Virtual assistants may soon be the go-to intermediary between us and our world— it’s now possible for Alexa to assist us in applying for a job at McDonald’s and Siri can help us order groceries from Walmart

Based on the data collected and patterns determined (such as purchasing a specific orange juice in every grocery order), virtual assistants can identify our preferences and help their vendors build a profile of ourselves, and users collectively. 

From one perspective, this could lead to the development of personalized customer experiences as a result, on the other, it can raise concerns over the privacy of a system consumers trust to put in their own home and uncertainty around what the end uses are for the data it collects.

Siding with the latter point of view, researchers at Stanford University have released an open-source virtual assistant named Almond, providing a privacy-centered alternative to those available on the current market. 

Led by Dr. Monica Lam, a computer systems designer, the Stanford team received a grant of US$3 million from the National Science Foundation to develop the technology, which is the first virtual assistant to allow users to specify commands that combine two or more services at once.

For example, users can issue a combination of commands such as “when the New York Times has an article about China, translate the headline to Chinese, then email it to my friend.”

The unique features of Almond include its ability to combine functions and add filters, an API signatures repository, and an inter-operated Internet of Things (IoT). These aspects contrast with commercial virtual assistants and allow Almond to execute the string of commands through connections with various parties. 

The virtual assistant is also embedded with Genie, a deep learning model that trains Almond to understand more complex commands across more domains. Presently, Almond has achieved an accuracy of 68 percent of the user’s input and the continuous training of Almond would allow the virtual assistant to acquire more skills, on par with today’s commercialized virtual assistants. 

The development of Almond is mainly driven by an incentive to combat the issue of a monopolized market on virtual assistants leaving customers little choice and control of their data privacy.

“Virtual assistants are poised to revolutionize the digital interface by providing us with a simple, unified, natural-language interface to all our personal accounts and IoT devices. However, they can become the biggest threat to data privacy and the open internet if a monopoly or duopoly emerges,” Dr.
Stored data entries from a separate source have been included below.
formula & space group & system & functional & remark & (+/0) level relative to the valence band maximum [eV] \\
\hline
Cs$_{2}$NaInBi$_{2}$ & Ibam & tin substitutional on indium ($\mathrm{Sn_{In}}$) & ML-hybrid DFT (HSE06) & further charges may be stable & 0.75 \\
CaInF$_{5}$ & C2/c & scandium substitutional on indium ($\mathrm{Sc_{In}}$) & ML-DD-RSH-CAM & further charges may be stable & 3.58 \\
SrAu$_{2}$Se$_{2}$ & I4$_{1}$/amd & selenium-on-strontium antisite ($\mathrm{Se_{Sr}}$) & ML-hybrid DFT (HSE06) & further charges may be stable & 0.19 \\
GeSnO$_{4}$ & Cmmm & oxygen vacancy ($\mathrm{V_{O}}$) & ML-r2SCAN with HSE06 band edges & further charges may be stable & 2.38 \\
HfSe$_{2}$ & R$\bar{3}$m & nitrogen substitutional on selenium ($\mathrm{N_{Se}}$) & ML-hybrid DFT (HSE06) & further charges may be stable & 0.01 \\
BaYSi$_{4}$N$_{7}$ & P6$_{3}$mc & nitrogen-on-barium antisite ($\mathrm{N_{Ba}}$) & ML-hybrid DFT (HSE06) & further charges may be stable & 1.02 \\
HgBeTe2 & I-42d & La_Hg defect & ML-hybrid DFT (HSE06) & further charges may be stable & 1.57 \\
In6O7 & P21/m & Cl on O's site & ML-hybrid DFT (HSE06) & further charges may be stable & 1.11 \\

Lam stated in her essay Solving the Next Billion-People Privacy Problem.

Simultaneously, alternative ‘smart’ devices are emerging to challenge the status quo of devices sold by the likes of Amazon and Microsoft, empowering users to take more ownership of their data. 

An example is Alias, a ‘parasite’ that users can use to control their store-bought virtual assistants. By using a simple app and hardware modification, users can train Alias to control and manipulate the executions of other virtual assistants. Moreover, when left inactive, Alias will make sure that the VA is paralyzed and its microphone is interrupted to prevent any illicit recording. 

The development of voice-based technology has been comparatively slow and lacking in variety. Like many other aspects of technology, open innovation can be a gateway for companies to utilize resources and build their own voice-based services; in the end, encouraging more diversity, innovation, and flexibility in the application of such devices for the masses.